Troubleshooting ¶

Tools ¶

Monitoring ¶

We have ping tests set up to notify about availability of each environment. Alerts go to #benefits-notify.

Logs ¶

Azure App Service Logs ¶

Open the Logs for the environment you are interested in. The following tables are likely of interest:

AppServiceConsoleLogs: stdout and stderr coming from the container
AppServiceHTTPLogs: requests coming through App Service
AppServicePlatformLogs: deployment information

For some pre-defined queries, click Queries, then Group by: Query type, and look under Query pack queries.

Live tail ¶

After setting up the Azure CLI, you can use the following command to stream live logs:

az webapp log tail --resource-group RG-CDT-PUB-VIP-CALITP-P-001 --name AS-CDT-PUB-VIP-CALITP-P-001 2>&1 | grep -v /healthcheck

SCM ¶

https://as-cdt-pub-vip-calitp-p-001-dev.scm.azurewebsites.net/api/logs/docker

Sentry ¶

Cal-ITP’s Sentry instance collects both errors (“Issues”) and app performance info.

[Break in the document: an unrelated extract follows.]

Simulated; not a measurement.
{"formula": "Ti2GeN", "space_group": "P6_3/mmc", "property": "relaxed structure and formation energy", "method": {"name": "r²SCAN", "program": "dft", "known_error": "On compounds other than oxides and halides in our tests, it missed measured formation enthalpies by 0.06 eV per atom and volumes by 1.6% on average. Its competing phases and elements may have used any of our builds. Put on one zero, their energies agreed within 0.13 meV per atom in nine of ten, but about one magnetic run in fifty ended in another state."}, "notes": ["A learned potential took the relaxation's first steps, and DFT finished it. No distortion of lower symmetry was looked for, except any that an order of spins or orbitals brings, so the crystal may be unstable against one.", "The hull is built from a list of measured and predicted phases of these elements, in the same method. Most of those were relaxed by a learned potential and then loosely by DFT, which in a few left the potential's cell as it was.", "In our tests the cohesive energies of 22 transition metals missed by 0.4 eV per atom on average, and a compound carries its elements' errors in proportion.", "The states at the Fermi level are averaged over about 0.1 eV.", "The formation energy is relative to ω-Ti (lower in r²SCAN than its usual form), diamond Ge and N₂ molecules.", "Our list of phases has no other structure of this formula, so none was compared."], "values": {"formation_energy_eV_per_atom": -1.297, "energy_above_hull_meV_per_atom": 24, "cohesive_energy_eV_per_atom": 5.81, "band_gap_eV": 0.0, "states_at_fermi_level_per_eV_per_atom": 0.5, "unenhanced_sommerfeld_coefficient_mJ_per_K2_per_mol_of_atoms": 1.17, "density_g_per_cm3": 5.94, "volume_Å3_per_atom": 12.74, "magnetic_order": "none", "dimensions_of_bonding": 3, "is_polar": false, "nearest_neighbours_Å": {"Ti–N": 2.09, "Ti–Ge": 2.7}, "neighbours": {"Ti": "3 N at 2.09 Å, 3 Ge at 2.70 Å and 9 Ti (3 at 2.89 and 6 at 3.02 Å)", "Ge": "6 Ti at 2.70 Å and 6 Ge at 3.02 Å [anticuboctahedron]", "N": "6 Ti at 2.09 Å [NTi₆ octahedron]"}, "lowest_mixture_of_other_formulas": [{"formula": "Ti5Ge3N", "space_group": "P6_3/mcm", "share_of_atoms": 0.562, "formation_energy_eV_per_atom": -1.053, "structure_is_by_analogy": true}, {"formula": "TiN", "space_group": "Fm-3m", "share_of_atoms": 0.375, "formation_energy_eV_per_atom": -1.943, "structure_is_from": "the Materials Project"}, {"formula": "Ge", "share_of_atoms": 0.062}], "energy_above_that_mixture_meV_per_atom": 24}, "structure": {"cell": {"a": 3.025, "c": 12.86}, "sites": [["Ti", "4f", "1/3", "2/3", 0.5895], ["Ge", "2c", "1/3", "2/3", 0.25], ["N", "2a", 0, 0, 0]], "relaxed_in": "r²SCAN", "before_relaxation": {"source": "a calculated one from the Alexandria database", "space_group": "P6_3/mmc", "cell": {"a": 3.046, "c": 12.882}, "sites": [["Ti", "4f", "1/3", "2/3", 0.5896], ["Ge", "2c", "1/3", "2/3", 0.25], ["N", "2a", 0, 0, 0]]}}, "notes_on_the_results": {"notes": ["Through its 3 N, Ti shares edges with 3 Ti, and corners with 9 Ti (Ti–N–Ti 93 to 180°). That count leaves out Ge.", "The relaxed crystal is itself among the listed phases, one from OQMD.", "No lower state came from starting with parallel or opposed spins."]}, "run_times": {"relaxation_and_ground_state": ["The learned potential PET-MAD, first guess at the structure, which DFT may not use (8 atoms): 12 s on 4 vCPUs (AMD EPYC).", "r²SCAN single point, 9 runs (8 atoms): from 5 s (432 k-points, spin-polarised, light settings) to 18 s (128 k-points, spin-polarised) on 4 vCPUs, summing to 98 s.", "r²SCAN single point, 2 runs (16 atoms, 216 k-points, spin-polarised, light settings): 6 s each on 16 vCPUs (AMD EPYC).", "r²SCAN relaxation, 2 runs (8 atoms): 10 s (432 k-points, 9 steps) and 14 s (1,024 k-points, 4 steps) on 4 vCPUs (Intel Xeon 6975P-C).", "r²SCAN single point with band energies (8 atoms, 507 k-points, bands at 174 k-points): 3 s on one H100 GPU.", "Together these used 12 vCPU-minutes and 3 s of an H100."]}}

Alerts are sent to #benefits-notify in Slack. Others can be configured.

You can troubleshoot Sentry itself by turning on debug mode and visiting /error/.

Specific issues ¶

This section serves as the runbook for Benefits.

Terraform lock ¶

General info

If Terraform commands fail (locally or in the Pipeline) due to an Error acquiring the state lock:

Check the Lock Info for the Created timestamp. If it’s in the past ten minutes or so, that probably means Terraform is still running elsewhere, and you should wait (stop here).
Are any Pipeline runs stuck? If so, cancel that build, and try re-running the Terraform command.
Do any engineers have a Terrafrom command running locally? You’ll need to ask them. For example: They may have started an apply and it’s sitting waiting for them to approve it. They will need to (gracefully) exit for the lock to be released.
If none of the steps above identified the source of the lock, and especially if the Created time is more than ten minutes ago, that probably means the last Terraform command didn’t release the lock. You’ll need to grab the ID from the Lock Info output and force unlock.

App fails to start ¶

If the container fails to start, you should see a downtime alert. Assuming this app version was working in another environment, the issue is likely due to misconfiguration. Some things you can do:

Check the logs
Ensure the environment variables and configuration data are set properly.
Turn on debugging
Force-push/revert the environment branch back to the old version to roll back

Littlepay API issue ¶

Littlepay API issues may show up as:

The monitor failing
The Connect your card button doesn’t work

A common problem that causes Littlepay API failures is that the certificate expired. To resolve:

Reach out to support@littlepay.com
Receive a new certificate
Put that certificate into the configuration data and/or the GitHub Actions secrets

Eligibility Server ¶

If the Benefits application gets a 403 error when trying to make API calls to the Eligibility Server, it may be because the outbound IP addresses changed, and the Eligibility Server firewall is still restricting access to the old IP ranges.

Grab the outbound_ip_ranges output values from the most recent Benefit deployment to the relevant environment.
Update the IP ranges
1. Go to the Eligibility Server Pipeline
2. Click Edit
3. Click Variables
4. Update the relevant variable with the new list of CIDRs

Note there is nightly downtime as the Eligibility Server restarts and loads new data.